■ **WHAT TO PRODUCE**: Go through the material below and state how many lines include "volume", giving the number only.

• • • • • • •

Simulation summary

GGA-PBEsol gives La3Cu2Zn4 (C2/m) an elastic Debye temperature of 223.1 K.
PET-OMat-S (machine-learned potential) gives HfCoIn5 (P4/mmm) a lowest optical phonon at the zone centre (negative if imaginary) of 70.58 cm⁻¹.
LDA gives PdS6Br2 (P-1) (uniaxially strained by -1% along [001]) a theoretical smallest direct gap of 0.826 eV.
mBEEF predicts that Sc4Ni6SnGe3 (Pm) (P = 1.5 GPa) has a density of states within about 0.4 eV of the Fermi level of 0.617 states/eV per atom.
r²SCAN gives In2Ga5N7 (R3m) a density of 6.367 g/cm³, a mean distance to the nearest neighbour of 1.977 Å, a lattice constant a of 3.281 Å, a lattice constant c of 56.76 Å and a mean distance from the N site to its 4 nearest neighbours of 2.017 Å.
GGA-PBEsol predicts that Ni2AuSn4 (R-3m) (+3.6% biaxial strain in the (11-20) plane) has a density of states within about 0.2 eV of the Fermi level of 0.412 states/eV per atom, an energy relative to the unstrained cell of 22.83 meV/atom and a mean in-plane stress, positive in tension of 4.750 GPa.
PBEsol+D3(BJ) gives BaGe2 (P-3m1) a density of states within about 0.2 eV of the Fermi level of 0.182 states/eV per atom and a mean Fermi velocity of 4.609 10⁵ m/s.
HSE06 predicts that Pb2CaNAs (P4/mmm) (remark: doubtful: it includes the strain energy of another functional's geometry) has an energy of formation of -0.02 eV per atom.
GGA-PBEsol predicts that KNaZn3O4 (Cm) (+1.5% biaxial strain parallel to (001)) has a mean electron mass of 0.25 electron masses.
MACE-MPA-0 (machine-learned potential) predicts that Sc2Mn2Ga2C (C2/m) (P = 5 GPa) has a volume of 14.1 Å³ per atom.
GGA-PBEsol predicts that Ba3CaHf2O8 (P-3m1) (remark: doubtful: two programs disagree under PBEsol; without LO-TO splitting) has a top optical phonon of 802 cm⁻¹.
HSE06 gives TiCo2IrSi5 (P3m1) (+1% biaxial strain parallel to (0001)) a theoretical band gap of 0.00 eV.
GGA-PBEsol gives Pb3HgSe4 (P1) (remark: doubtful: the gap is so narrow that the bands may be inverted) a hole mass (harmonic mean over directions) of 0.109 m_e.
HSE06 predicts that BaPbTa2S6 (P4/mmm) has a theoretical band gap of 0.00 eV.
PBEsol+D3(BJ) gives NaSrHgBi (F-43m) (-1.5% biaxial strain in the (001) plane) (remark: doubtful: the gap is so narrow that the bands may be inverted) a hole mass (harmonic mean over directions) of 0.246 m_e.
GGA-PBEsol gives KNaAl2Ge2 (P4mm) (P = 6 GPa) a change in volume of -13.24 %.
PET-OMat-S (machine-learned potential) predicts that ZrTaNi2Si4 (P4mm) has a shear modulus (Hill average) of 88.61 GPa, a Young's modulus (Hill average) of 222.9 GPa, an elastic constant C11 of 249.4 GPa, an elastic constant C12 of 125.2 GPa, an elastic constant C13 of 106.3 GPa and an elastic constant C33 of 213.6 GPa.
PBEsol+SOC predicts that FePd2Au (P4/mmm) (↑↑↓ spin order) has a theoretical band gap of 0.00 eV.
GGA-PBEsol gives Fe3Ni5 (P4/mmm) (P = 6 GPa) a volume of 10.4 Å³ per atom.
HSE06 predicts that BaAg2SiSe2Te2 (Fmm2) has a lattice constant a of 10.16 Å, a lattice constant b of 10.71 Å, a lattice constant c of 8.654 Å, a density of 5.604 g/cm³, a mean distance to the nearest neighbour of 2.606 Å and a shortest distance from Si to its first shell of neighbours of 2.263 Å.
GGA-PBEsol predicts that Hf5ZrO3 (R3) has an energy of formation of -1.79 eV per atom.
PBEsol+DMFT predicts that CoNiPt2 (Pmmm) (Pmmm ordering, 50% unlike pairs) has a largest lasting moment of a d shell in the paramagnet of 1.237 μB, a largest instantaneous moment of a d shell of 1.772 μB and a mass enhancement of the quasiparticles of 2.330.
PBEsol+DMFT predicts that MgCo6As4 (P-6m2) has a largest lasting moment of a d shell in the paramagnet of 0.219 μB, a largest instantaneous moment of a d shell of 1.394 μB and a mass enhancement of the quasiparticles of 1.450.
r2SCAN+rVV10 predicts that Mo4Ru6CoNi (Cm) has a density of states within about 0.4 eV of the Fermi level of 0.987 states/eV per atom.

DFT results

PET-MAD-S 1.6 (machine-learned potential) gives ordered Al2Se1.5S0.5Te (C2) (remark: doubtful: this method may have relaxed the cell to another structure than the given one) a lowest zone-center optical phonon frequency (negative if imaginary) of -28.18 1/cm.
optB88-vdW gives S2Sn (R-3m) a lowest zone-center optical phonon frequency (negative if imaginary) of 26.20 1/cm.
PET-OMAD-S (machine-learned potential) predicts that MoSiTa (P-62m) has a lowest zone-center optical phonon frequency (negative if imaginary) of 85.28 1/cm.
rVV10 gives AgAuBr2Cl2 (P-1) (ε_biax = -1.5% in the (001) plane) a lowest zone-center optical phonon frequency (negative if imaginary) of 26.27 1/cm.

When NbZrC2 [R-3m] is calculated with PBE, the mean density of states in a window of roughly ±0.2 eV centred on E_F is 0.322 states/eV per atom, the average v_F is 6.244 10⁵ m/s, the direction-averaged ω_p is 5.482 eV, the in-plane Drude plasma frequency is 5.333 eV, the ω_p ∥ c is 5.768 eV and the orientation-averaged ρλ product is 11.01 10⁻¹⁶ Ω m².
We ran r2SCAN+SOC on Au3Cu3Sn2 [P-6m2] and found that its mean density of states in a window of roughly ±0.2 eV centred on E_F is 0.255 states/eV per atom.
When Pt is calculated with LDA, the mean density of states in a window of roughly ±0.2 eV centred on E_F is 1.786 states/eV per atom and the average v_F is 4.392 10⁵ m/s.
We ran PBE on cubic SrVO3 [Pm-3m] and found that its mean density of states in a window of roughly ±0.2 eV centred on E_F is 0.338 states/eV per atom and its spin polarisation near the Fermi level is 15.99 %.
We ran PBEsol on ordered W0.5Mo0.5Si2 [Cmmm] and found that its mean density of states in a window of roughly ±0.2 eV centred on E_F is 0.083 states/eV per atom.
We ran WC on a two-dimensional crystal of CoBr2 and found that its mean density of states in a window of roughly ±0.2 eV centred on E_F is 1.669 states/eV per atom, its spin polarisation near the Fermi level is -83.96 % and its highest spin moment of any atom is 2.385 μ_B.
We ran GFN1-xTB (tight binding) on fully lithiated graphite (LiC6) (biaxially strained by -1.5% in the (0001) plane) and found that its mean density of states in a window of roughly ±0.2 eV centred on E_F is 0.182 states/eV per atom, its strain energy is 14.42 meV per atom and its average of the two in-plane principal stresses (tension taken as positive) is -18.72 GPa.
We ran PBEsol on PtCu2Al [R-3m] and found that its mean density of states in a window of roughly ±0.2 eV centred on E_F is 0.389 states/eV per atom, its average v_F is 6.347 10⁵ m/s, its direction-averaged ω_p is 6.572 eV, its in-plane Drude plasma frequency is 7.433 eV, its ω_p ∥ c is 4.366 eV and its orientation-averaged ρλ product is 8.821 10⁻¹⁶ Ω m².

• • • • • • •

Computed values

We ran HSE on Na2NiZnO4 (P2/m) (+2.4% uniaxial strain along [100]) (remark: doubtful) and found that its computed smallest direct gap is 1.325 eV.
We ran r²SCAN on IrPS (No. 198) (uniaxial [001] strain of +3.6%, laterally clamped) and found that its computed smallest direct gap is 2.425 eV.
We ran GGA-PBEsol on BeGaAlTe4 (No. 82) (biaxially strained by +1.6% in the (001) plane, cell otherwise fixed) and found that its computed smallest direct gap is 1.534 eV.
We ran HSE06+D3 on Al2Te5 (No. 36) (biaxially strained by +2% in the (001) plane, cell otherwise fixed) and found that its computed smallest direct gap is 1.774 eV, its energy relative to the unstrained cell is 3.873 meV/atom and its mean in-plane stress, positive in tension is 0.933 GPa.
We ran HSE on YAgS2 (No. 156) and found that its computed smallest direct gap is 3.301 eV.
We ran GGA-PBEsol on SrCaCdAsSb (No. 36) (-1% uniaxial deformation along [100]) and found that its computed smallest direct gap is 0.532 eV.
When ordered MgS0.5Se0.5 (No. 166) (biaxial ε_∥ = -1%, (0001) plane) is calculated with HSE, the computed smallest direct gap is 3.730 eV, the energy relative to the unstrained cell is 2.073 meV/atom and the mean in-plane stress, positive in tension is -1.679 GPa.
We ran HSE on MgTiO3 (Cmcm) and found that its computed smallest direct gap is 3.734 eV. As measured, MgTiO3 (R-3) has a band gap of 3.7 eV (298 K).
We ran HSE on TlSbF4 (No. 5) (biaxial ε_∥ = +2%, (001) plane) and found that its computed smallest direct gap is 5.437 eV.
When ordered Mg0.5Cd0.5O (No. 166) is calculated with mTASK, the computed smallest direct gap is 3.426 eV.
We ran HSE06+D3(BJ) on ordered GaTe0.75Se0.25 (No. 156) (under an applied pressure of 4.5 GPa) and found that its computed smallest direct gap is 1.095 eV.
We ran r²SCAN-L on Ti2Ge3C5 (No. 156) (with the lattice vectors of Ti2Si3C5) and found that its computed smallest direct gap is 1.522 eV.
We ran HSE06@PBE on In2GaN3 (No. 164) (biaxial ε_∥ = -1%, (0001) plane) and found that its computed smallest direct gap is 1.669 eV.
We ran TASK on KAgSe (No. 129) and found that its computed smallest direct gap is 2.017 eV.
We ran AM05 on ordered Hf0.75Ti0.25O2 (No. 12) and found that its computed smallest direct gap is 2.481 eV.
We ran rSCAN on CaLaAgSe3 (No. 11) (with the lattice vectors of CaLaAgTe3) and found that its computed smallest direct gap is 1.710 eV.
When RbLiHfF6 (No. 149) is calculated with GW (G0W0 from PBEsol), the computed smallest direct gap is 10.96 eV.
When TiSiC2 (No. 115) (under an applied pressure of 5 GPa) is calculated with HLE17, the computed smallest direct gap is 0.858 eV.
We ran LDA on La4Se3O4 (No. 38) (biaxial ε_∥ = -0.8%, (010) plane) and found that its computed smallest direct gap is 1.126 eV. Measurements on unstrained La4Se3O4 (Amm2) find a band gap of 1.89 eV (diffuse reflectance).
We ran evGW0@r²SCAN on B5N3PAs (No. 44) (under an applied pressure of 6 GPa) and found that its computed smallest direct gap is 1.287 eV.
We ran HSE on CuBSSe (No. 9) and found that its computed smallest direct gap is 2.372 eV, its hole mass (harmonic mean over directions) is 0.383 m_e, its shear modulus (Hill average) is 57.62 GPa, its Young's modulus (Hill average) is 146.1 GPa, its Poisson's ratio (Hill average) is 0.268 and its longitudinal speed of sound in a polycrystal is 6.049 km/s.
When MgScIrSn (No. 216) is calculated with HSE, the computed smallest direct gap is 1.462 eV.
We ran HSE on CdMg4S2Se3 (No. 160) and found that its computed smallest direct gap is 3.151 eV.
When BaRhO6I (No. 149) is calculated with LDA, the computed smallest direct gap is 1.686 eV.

• • • • • • •

■ **OUTPUT FOR THIS EXERCISE**: 3